Psychologist Mihaly Csikszentmihalyi originated the term, which he uses to describe the phenomenon when someone becomes so absorbed within a creative activity that their reality outside of it is "temporarily suspended." This is because our nervous system is only capable of processing a finite amount of information at a time. 

"When we are involved in [creativity], we feel that we are living more fully than during the rest of life," Csikszentmihalyi said during a TED talk in 2004. "You know that what you need to do is possible to do, even though difficult, and sense of time disappears. You forget yourself. You feel part of something larger."

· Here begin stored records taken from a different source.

Calculated properties

compound	space group	system	theory	remark	result
2,2,6,6-tetramethyl-3,5-heptanedione (enol) adsorbed on amorphous Si3N4 with 4.3 NH2 and 4.3 NH per nm²	-	coverage 0.43 per nm², reacted: 1 of its O on 1 Si, 1 of its C on 1 N, inserted into a surface bond, and in the surface 1 Si-N bond opened	ωB97M-V//r²SCAN+rVV10	not checked against measurements; one small patch, and a learned potential made the glass; the surface is metastable, as it has a lower form; other products may be lower	reaction energy for chemisorption from the gas, with reaction at the surface (negative = exothermic) -1.17 eV
polar orthorhombic (Pca21) Hf$_{0.5}$Zr$_{0.5}$O$_2$ with Ce on 6.25% of the cation sites	-	(111)-oriented film at -3% epitaxial strain, biaxial, one Hf$_{15}$Zr$_{15}$Ce$_2$O$_{64}$ special quasirandom structure, uniform switching through the t-phase	DFT (PBEsol)	the same calculation in r2SCAN+rVV10 missed its lab check; real films switch at far lower fields	intrinsic E$_c$ from the steepest slope of the path (forward) 12.9 MV/cm; E$_c$ (intrinsic, max. path slope, backward) 7.7 MV/cm
F on O's site in amorphous In-Ga-Zn oxide (In:Ga:Zn = 2:3:1)	-	at an O site originally bonded to Ga at 1.86 Å, Ga at 2.06 Å, In at 2.20 Å, In at 2.23 Å, Fermi level at the conduction band minimum, against ½F2 and ½O2	r2SCAN meta-GGA	a learned potential made the glass; not checked against measurements; one site in one model; in a larger cell the conduction band may take its electrons; includes a lasting rearrangement of the glass	charged-state formation energy (q = -1) 1.33 eV
saddle point for the gas-phase GeH$_4$ + Si$_2$H$_6$ → GeH$_3$SiH$_3$ + SiH$_4$ silylation reaction	-	on the singlet potential energy surface	ωB97X-D3(BJ)	-	incipient Si–H bond distance 1.62 angstrom; BO_Mayer(Si–H) of the forming bond 0.48
4H-SiC	P63mc	interstitial Fe, net spin 3 μB at charge +1 and 2 μB at charge 0, in a metastable form at charge +1	HISS + one-dimensional multiphonon theory with HSE06 coupling	from an extrapolated curve; other routes probably dominate; such values missed their lab check badly, and real capture can be far faster	direct multiphonon electron capture cross-section at 300 K, charge state +1 2.5e-19 cm²
bare Ru(0001) surface	-	reaction Ru(EtCp)(NC4H4) → Ru(EtCp)* + NC4H4* (Ru(EtCp)(NC4H4) = (ethylcyclopentadienyl)(pyrrolyl)ruthenium) at a full inhibitor layer of (dimethylamino)trimethylsilane (bound by SiMe3(NMe2) → SiC5H14N* + ½ H2; 1.9 per nm²), 1.57 nm² supercell, gas pressure 10 Pa	transition-state theory on rev-vdW-DF2//r²SCAN+rVV10	not checked against measurements; from a constrained structure, not a true saddle; the inhibitors move aside, over an unknown barrier; the product can fall back, so it assumes a further step that takes 1 s; the top may be a constrained point on the way into the layer; with estimated vibrations	log10 of the net rate per site in s⁻¹ at 150 °C, ignoring competing reactions -9.2; log10 of the net rate per site in s⁻¹ at 250 °C, ignoring competing reactions -10.0; log10 of the net rate per site in s⁻¹ at 350 °C, ignoring competing reactions -10.6
dipolar dissociation (DD) channel e⁻ + HfI$_2$ → I⁻ + [HfI]⁺ + e⁻ (gas phase)	-	-	B2GP-PLYP-D3(BJ)//ωB97X-D3(BJ)	not checked against measurements	thermodynamic energy threshold E$_{thr}$ at 0 K 7.77 eV
inward diffusion of N at the Mo(110) surface	-	the most weakly bound atom of an adsorbed layer of 5.3 N atoms/nm² (3 per cell), with the others left on the surface, from its most stable site up to 2.15 Å deep to that 2.15 to 4.3 Å deep	BEEF-vdW on rescaled rev-vdW-DF2 geometries	not checked against measurements	overall activation barrier E$_a$ (not ZPE-corrected) 1.48 eV
aqueous Si-O scission with OH⁻ as the etching species (SiF$_3$-OSiH$_3$ cluster for SiO$_2$)	-	3 extra explicit H2O, [etchant] = 1 M, associative pathway	r²SCAN-D4/SMD//B3LYP-D4	this method missed its lab check	G(TS4) − G(separated reactants) for Si-O cleavage at 25 °C -26.4 kJ/mol; G$_{rel}$ of the product complex (25 °C, reference: infinitely separated reactants) -65.9 kJ/mol
P21/c-Hf$_{0.5}$Zr$_{0.5}$O$_2$	-	coherent with the (001) plane of the polar phase at -2% biaxial strain, in its own most stable orientation, one SQS supercell (Hf$_{16}$Zr$_{16}$O$_{64}$)	r²SCAN+rVV10	-	beta angle of the monoclinic unit cell 98.0 deg; volume/cation 33.64 Å³; mean of the two in-plane normal stresses (positive in tension) -9.9 GPa
amorphous mixed oxide of indium, gallium and zinc in the atomic proportions 1:3:2	-	O atom (neighbours Ga at 1.84 Å (which has 3 O), Ga at 1.88 Å (4 O), Zn at 2.02 Å (4 O); 3.26 Å from the defect) at an O vacancy holding one H (charge 0; as H on metal; the missing O was bonded to 2 Ga and 1 Zn; nearest metals Zn at 1.4 Å, Ga at 1.9 Å, Ga at 2.3 Å, Zn at 3.1 Å and Zn at 3.7 Å)	HSE06 on r²SCAN geometries	not checked against measurements; a learned potential made the glass; this form is never the stable one in HSE06	isotropic ¹⁷O hyperfine constant a$_{iso}$ -34.0 MHz; ¹⁷O hyperfine tensor eigenvalue closest to zero -23.4 MHz; intermediate-magnitude ¹⁷O A-tensor principal component -23.8 MHz; largest-magnitude principal value of the ¹⁷O hyperfine tensor -54.9 MHz
Ga1 In1 O4 Zn1	P2/m, no. 10	nearest-neighbor N$_{O}$–Vac$_{O}$ pair, Ga and Zn ordered in rows, charge 0, spin 1/2, on the O site with 2 Ga and 2 Zn at a mean 1.99 Å and the O site with 2 Ga and 2 Zn at a mean 2.03 Å, about C1 symmetry, nucleus: O with 2 Ga at 1.88 to 2.07 Å and 2 Zn at 2.02 to 2.04 Å, 2.07 Å from the atom with the most spin	r²SCAN on HSE06 geometries	this charge is never the stable one	quadrupolar coupling constant χ of oxygen-17 1.85 MHz; integrated spin magnetization in the atom's Voronoi volume 0.062 electrons
the gas-phase dissociation InHBr → InBr + H	-	-	B2GP-PLYP-D3(BJ)//ωB97X-D3(BJ)	not checked against measurements	0 K bond dissociation energy 0.66 eV
rutile TiO2 with 1 Al for Ti and 1 V for Ti in 16 formula units	-	lowest arrangement found, stress-free, space group Cm, the ideal rutile cell's axes a ≤ b	DFT (PBEsol)	the same calculation in PBEsol on the r2SCAN+rVV10 structure missed its lab check	a-axis high-frequency permittivity ε$_∞$ 6.99; electronic dielectric constant ε$_∞$ along b 6.99; ε$_∞$ (E ∥ c) 8.23
surface reaction TaCl$_2$(ads) + H(ads) → TaCl(ads) + HCl(ads) on N-terminated ε-TaN(10$\bar{1}$1)	-	-	harmonic transition-state theory on optB88-vdW//rev-vdW-DF2	the same calculation in rev-vdW-DF2 missed its lab check on barriers; freeing the products takes more than this barrier; probably too high; only an estimate, as no saddle converged; a reactant or product has no intact minimum	log10 of the forward rate coefficient in s⁻¹ per surface site at 200 °C, for unit coverages of the reactants -15.9; log10 of the forward rate coefficient in s⁻¹ per surface site at 300 °C, for unit coverages of the reactants -10.4; log10 of the forward rate coefficient in s⁻¹ per surface site at 400 °C, for unit coverages of the reactants -6.5
amorphous In-Ga-Zn oxide (In:Ga:Zn = 3:1:1)	-	O atom (neighbours Zn at 1.85 Å (which has 4 O), In at 2.09 Å (5 O), In at 2.19 Å (4 O), Zn at 2.42 Å (4 O); 2.55 Å from the defect) at an O vacancy holding one H (charge +1; as H on metal; the missing O was bonded to 2 In and 1 Zn; nearest metals In at 1.9 Å, In at 2.2 Å, Zn at 3.0 Å, Ga at 3.2 Å and In at 3.7 Å)	LAK on r²SCAN geometries	such values missed their lab check; a learned potential made the glass; includes a lasting rearrangement of the glass	C_Q(¹⁷O) 3.75 MHz; asymmetry parameter of the nuclear quadrupole interaction 0.82
CF$_3$COF → CF$_3$CO + F (gas phase)	-	parent molecule: trifluoroacetyl fluoride	CCSD(T)//ωB97X-D3(BJ)	not checked against measurements	0 K bond dissociation energy 5.05 eV
wurtzite AlN with Ga on 8.33% of the cation sites and Y on 8.33% of the cation sites	-	stress-free, one quasi-random Al40Ga4Y4N48 cell	r²SCAN+rVV10	-	stiffened longitudinal acoustic velocity along c 9.81 km s⁻¹
B2 RuAl	Pm-3m	(111) top surface, current along [10-1], single crystal with fully diffuse surfaces	r²SCAN + a Boltzmann size-effect model	not checked against measurements; its bulk resistivity comes from a calculation that missed its lab check	295 K resistivity of a 5 nm-thick film 13.2 μΩ-cm; 295 K resistivity of a 10 nm-thick film 9.98 μΩ-cm; 295 K resistivity of a 20 nm-thick film 8.25 μΩ-cm
amorphous In-Ga mixed oxide with a molar In-to-Ga ratio of 3:1	-	O atom (bonded to 4 In; 3.49 Å from the defect) at interstitial H (charge -1; as a hydroxyl; nearest metals In at 2.6 Å, In at 2.6 Å, In at 3.2 Å, Ga at 3.2 Å and In at 3.3 Å)	HSE06 on r²SCAN geometries	such values missed their lab check; a learned potential made the glass; it may ionize in a larger cell; metals trap two of the electrons, and in HSE06 such forms are almost never as stable as charge +1	C_Q(¹⁷O) -1.75 MHz
amorphous HfO2 with 6.7 OH per nm²	-	reaction O-H* + Hf(MeCp)2Me(OMe) → O-Hf(MeCp)2Me* + MeOH (Hf(MeCp)2Me(OMe) = methoxo(methyl)bis(methylcyclopentadienyl)hafnium) at a full inhibitor layer of butanethiol (bound by BuSH + OH* → C4H9S* + H2O; 3.3 per nm²), 1.19 nm² cell	r²SCAN+rVV10	a surface atom is drawn up, over an unknown barrier; an unconfirmed saddle; one patch of a glass that a learned potential made	reacting H-O distance at the transition state (shorter of two) 1.10 angstrom; max of the two reacting H-O distances at the TS 1.34 angstrom; reacting Hf-O distance at the transition state (shorter of two) 2.18 angstrom; max of the two reacting Hf-O distances at the TS 2.37 angstrom
gas-phase electron-impact dissociative ionization e + SiH$_2$(SH) → SiH(SH)⁺ + H + 2e	-	-	PBE0-D3(BJ)//ωB97X-D3(BJ)	not checked against measurements	thermodynamic energy threshold E$_{thr}$ at 0 K 11.03 eV
tetragonal BaTiO$_3$	-	Y$_{Ba}$ center	r2SCAN meta-GGA	the perfect host is probably unstable at 0 K	Y–O nearest-neighbour bond length for charge +1 2.31 angstrom; Y displacement from the ideal lattice site, charge state +1 0.52 angstrom
amorphous In-Zn oxide (In:Zn = 1:1)	-	In atom (with a share of the trapped electrons; neighbours O at 2.17, 2.20, 2.21, 2.21 and 2.37 Å; nearest metal In at 2.87 Å; 4.89 Å from the defect) at interstitial H (charge -1; as a hydroxyl; nearest metals Zn at 2.5 Å, Zn at 2.6 Å, Zn at 2.7 Å, In at 2.8 Å and Zn at 3.0 Å)	LAK on r²SCAN geometries	such values missed their lab check, which had only other elements; a learned potential made the glass; it may ionize in a larger cell; metals trap two of the electrons, and in HSE06 such forms are almost never as stable as charge +1; includes a lasting rearrangement of the glass	indium-115 quadrupolar coupling C_Q 186 MHz; asymmetry parameter of the nuclear quadrupole interaction 0.26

Csikszentmihalyi's research makes me think of my grandmother, who, before she passed, likened snapping green beans to a form of meditation. She would run her fingers along the pointed nubs of the beans — almost like someone would press prayer beads between their fingertips — and stare at the black-eyed Susans coming up in her backyard. 

Now, I'm not saying that every cooking experience needs to be spiritual or sensual. On a Wednesday night when you're coming home after a 12-hour shift capped off with a Little League game, that's not realistic. However, on the off-chance that you find yourself making some late-night carbonara and want to feel a little more connected to the process, start with your hands.